Two must haves in every credit union technology plan
With these shifts, credit unions union decision makers are at a critical juncture and must look carefully before developing strategic or technological plans. Implementing one or both require asking a significant question – What business are we in?
Often times in business – I have heard “what business is McDonalds in?” Many would argue hamburgers – but in reality most business theory shows that they are in fact in real estate. After all – McDonalds real estate is worth far more than the underlying business because of increased competition, changes in diets, growth plans etc. In fact, this article shows specifically when McDonalds changed their land strategy and the impact it had on their burger business.
So what business is your credit union in? Is it transactions or loans? Ultimately, I think neither. Sure those are key components of the business but ultimately interest margins are still at historically low levels and the underlying business is under constant attack from competition. Hence, the underlying business doesn’t create much value any more.
With interchange declining and courtesy pay under attack – fee based revenue is also under assault. But what we were to shift the perspective? What if we viewed credit unions primary business value as the keeper of information about our financial lives?
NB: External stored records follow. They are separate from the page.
Relaxed structures from a DFT study of a neutral Sn atom on Si's site in clean Si(001)-2×1, strained by +1.5% in its plane

They can include metastable forms and reference structures, such as a clean host or a free molecule. Learned potentials proposed many of the starting structures, and made any amorphous part.

A slab (H32Si223Sn), relaxed in r2SCAN+rVV10 with the first 64 atoms held:
256
Lattice="15.6054 0 0 0 15.6054 0 0 0 30" pbc="T T F"
H 1.144 1.951 6
H 2.758 1.951 6
H 5.045 1.951 6
H 6.659 1.951 6
H 8.946 1.951 6
H 10.56 1.951 6
H 12.848 1.951 6
H 14.462 1.951 6
H 1.144 5.852 6
H 2.758 5.852 6
H 5.045 5.852 6
H 6.659 5.852 6
H 8.946 5.852 6
H 10.56 5.852 6
H 12.848 5.852 6
H 14.462 5.852 6
H 1.144 9.753 6
H 2.758 9.753 6
H 5.045 9.753 6
H 6.659 9.753 6
H 8.946 9.753 6
H 10.56 9.753 6
H 12.848 9.753 6
H 14.462 9.753 6
H 1.144 13.655 6
H 2.758 13.655 6
H 5.045 13.655 6
H 6.659 13.655 6
H 8.946 13.655 6
H 10.56 13.655 6
H 12.848 13.655 6
H 14.462 13.655 6
Si 0 1.951 6.955
Si 3.901 1.951 6.955
Si 7.803 1.951 6.955
Si 11.704 1.951 6.955
Si 0 5.852 6.955
Si 3.901 5.852 6.955
Si 7.803 5.852 6.955
Si 11.704 5.852 6.955
Si 0 9.753 6.955
Si 3.901 9.753 6.955
Si 7.803 9.753 6.955
Si 11.704 9.753 6.955
Si 0 13.655 6.955
Si 3.901 13.655 6.955
Si 7.803 13.655 6.955
Si 11.704 13.655 6.955
Si 0 0 8.3
Si 3.901 0 8.3
Si 7.803 0 8.3
Si 11.704 0 8.3
Si 0 3.901 8.3
Si 3.901 3.901 8.3
Si 7.803 3.901 8.3
Si 11.704 3.901 8.3
Si 0 7.803 8.3
Si 3.901 7.803 8.3
Si 7.803 7.803 8.3
Si 11.704 7.803 8.3
Si 0 11.704 8.3
Si 3.901 11.704 8.3
Si 7.803 11.704 8.3
Si 11.704 11.704 8.3
Si 1.951 0 9.639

If we change that lense – two huge shifts occur. First, the cloud becomes a tool not a mystery technology. It is the promise of consistently cheaper, more reliable and better remote infrastructure that enables our technology departments to focus on unlocking the value of the data. The focus comes from leveraging a cloud provider to get scale, compliance tools, and aggregate pricing power month over month, year after year. In that perspective, we might ask – how quick do we need to pivot? What happens if we don’t leverage the data? Could amazon, google, paypal remove enough transaction data or use it better consequently stealing credit union business?
On the other end – we have to be faster with our decisions regarding mobile technologies. Members are adopting mobile faster than internet adoption. In addition, consumers have access and more financial choices than ever before and with immense ease! The Web 2.0 architecture enables members to bring their own tools to the financial world. Sure the credit union has a mobile platform. But does it know why the member also uses Mint, paypal, sprig, or Dwolla? Does it have a strategy to help members interact in every way the Member wants to? Millennials won’t wait. They will simply work around the system and go to the point of least friction for what they want to do at that time and place.
Consequently, credit unions need to adopt a cloud first and mobile first strategy and figure out how to free up their technology brain trusts as quickly as possible so that they can be more nimble and focus on the mobile tools, APIs, and Web 2.0 approach.